If I'm reading this correctly, the table is telling you that [tex]a_4=16[/tex] and [tex]a_{37}=115[/tex].
Because the sequence follows an arithmetic progression, there is a common difference [tex]d[/tex] between terms such that
[tex]a_n=a_{n-1}+d[/tex]
You can solve for [tex]a_n[/tex] explicitly in terms of the first term [tex]a_1[/tex] by recursively substituting the right side:
[tex]a_n=a_{n-1}+d[/tex]
[tex]\implies a_n=a_{n-2}+2d[/tex]
[tex]\implies a_n=a_{n-3}+3d[/tex]
[tex]\implies\cdots\implies a_n=a_1+(n-1)d[/tex]

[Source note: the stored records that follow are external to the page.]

ML estimates for materials that may not exist (not calculations)

WB(110) (α-MoB structure)/La(001) interface | ML-r²SCAN+rVV10 (remark: this method failed a lab check) | interfacial work of separation 2.95 J m-2
a-TeO₂-HfO₂ (molar ratio 78:22) | ML-DFT-r2SCAN (remark: a learned potential made the glass) | zero-frequency dielectric constant 18.7
Ba2MoMn2V2O2 (I-4m2) | ML-DFT-r2SCAN | bulk elastic modulus 72 GPa
Al₂Re₃GeIr₂Rh₄ (I4mm), neutral point defect v_Ir, Ir-rich limit | ML-DFT-r2SCAN | ΔEf 1.76 eV
C12H8N2O6S (Pmn21) | ML-GW (G0W0 from HSE06) | predicted band gap 4.72 eV
Y₂O₃(110) (bixbyite structure)/Ru(0001) interface | ML-r²SCAN+rVV10 (remark: this method failed a lab check) | interfacial work of separation 1.46 J m-2
AlAuMn₃ (P2₁3) | ML-DFT-r2SCAN | E_f -0.24 eV atom⁻¹
Lu₂Ge₂O₇ (P3₂) | ML-r²SCANh | electronic contribution to the dielectric constant 3.39
ZnMnScS4 (Imma) | ML-DFT-r2SCAN | G 29.1 GPa
amorphous SiO₂/Ga₃Mg interface | ML-DFT-r2SCAN (remark: a learned potential made the glass; this method failed a lab check) | effective metal work function 3.63 eV
Sc₂TeSe₂ (Immm), point defect N_Te | ML-r²SCAN+rVV10 with HSE06 band edges (remark: further charges may be stable) | trap level Et − Ev (0/1-) 0.00 eV
Bi₂Hg₂Pt₃ (Cmcm) | ML-DFT-r2SCAN | predicted band gap 0.00 eV
Hf3VGa2O2 (P3m1) | ML-DFT-r2SCAN | predicted band gap 0.00 eV
C₁₃F₁₂Br₂N₂Zn (P1̄) | ML-r²SCAN+rVV10 | E_f -0.80 eV atom⁻¹
Nb2O5 (C2/c), O migration by the vacancy mechanism, charge: -2, path: the easiest | ML-HSE06 on a learned potential's paths | migration energy barrier 1.11 eV
a-La₂O₃–SiO₂–Al₂O₃ (35.2 mol% La₂O₃, 43.8 mol% SiO₂, 21.1 mol% Al₂O₃) | ML-r²SCAN with HSE06's shift (remark: a learned potential made the glass; this method failed a lab check) | predicted Eg (Tauc) 6.09 eV
junction between AlAs and In₀.₆₈₇₅Ga₀.₃₁₂₅As₀.₅₆₂₅Sb₀.₄₃₇₅ (substrate: GaSb(110)) | ML-HSE06 with spin–orbit coupling (remark: this method failed a lab check) | VBO (AlAs − In₀.₆₈₇₅Ga₀.₃₁₂₅As₀.₅₆₂₅Sb₀.₄₃₇₅) -0.61 eV
In₂CuS₄ (P4̄2m) | ML-DFT-r2SCAN | bulk elastic modulus 42.5 GPa
OsB₂(210) (ruthenium diboride structure)/Al₃Sc(111) interface | ML-r²SCAN+rVV10 (remark: this method failed a lab check) | interfacial work of separation 3.04 J m-2
CaMo3S4 (P-1) | ML-r²SCAN+rVV10 | hole effective mass 1.77 m0
MgIn2Se4 (I-4), (102) surface | ML-r²SCAN+rVV10 | surface formation energy 0.64 J m-2
NiAl(110)–1L Bi₂Se₃ interface | ML-r²SCAN+rVV10 with HSE06 band edges (remark: this method failed a lab check) | n-type barrier height -0.71 eV
Be₂SiS₂Cl₄ (Ibam), point defect Al_Si | an ML model of the study of a defect (r²SCAN+rVV10, against HSE06's band edges, with one trapped carrier's self-interaction removed) (remark: further charges may be stable) | defect formation energy at mid-gap under the most favorable growth conditions 0.56 eV
junction between InAlAs (In content 62.5%) and InAlAs (In content 18.75%) (substrate: AlSb(001)) | ML-HSE06 with spin–orbit coupling (remark: this method failed a lab check) | CBO (In₀.₁₈₇₅Al₀.₈₁₂₅As − In₀.₆₂₅Al₀.₃₇₅As) 0.44 eV
InPb3Bi (C2/m), (021) surface | ML-r²SCAN+rVV10 | workfunction 3.92 eV
GeAs₂(130) slab (Pmc2₁), from the bulk band edges | ML-DFT-HSE06 | E_vac − E_VBM 5.35 eV
KCuCoF6 (C2/c) | ML-r²SCAN+U and HSE06 | static relative permittivity 5.86
SrVO₃/CdSe(0001) | ML-r²SCAN with HSE06 band edges (remark: this method failed a lab check) | n-type barrier height -0.28 eV
BL NbIrTe₄ | ML-r²SCAN+rVV10 (remark: this method failed a lab check) | work of adhesion 0.364 J m-2
largely disordered CaTi on amorphous Al2O3 with 7 O/nm² between them | ML-DFT-r2SCAN (remark: a learned potential made the glass) | unrelaxed work of adhesion 2.69 J m-2
In₁₀LaBa (Pmmm) | ML-DFT-r2SCAN | predicted band gap 0.00 eV
LaAsP (P21/c), Zr on La's site | an ML model of the study of a defect (r²SCAN+rVV10, against HSE06's band edges) (remark: further charges may be stable) | defect formation energy at mid-gap under the most favorable growth conditions 1.13 eV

Let's first find the common difference. You have
[tex]a_5=a_4+d[/tex]
[tex]\implies a_6=a_5+d=a_4+2d[/tex]
[tex]\implies a_7=a_6+d=a_5+2d=a_4+3d[/tex]
[tex]\implies\cdots\implies a_{37}=a_{36}+d=\cdots=a_4+33d[/tex]
Substituting in the terms of the sequence that you know, you get
[tex]115=16+33d\implies d=3[/tex]
Now you can find the first term:
[tex]a_4=a_1+(4-1)d\implies 16=a_1+9\implies a_1=7[/tex]
and the 22nd term:
[tex]a_{22}=a_1+(22-1)d=70[/tex]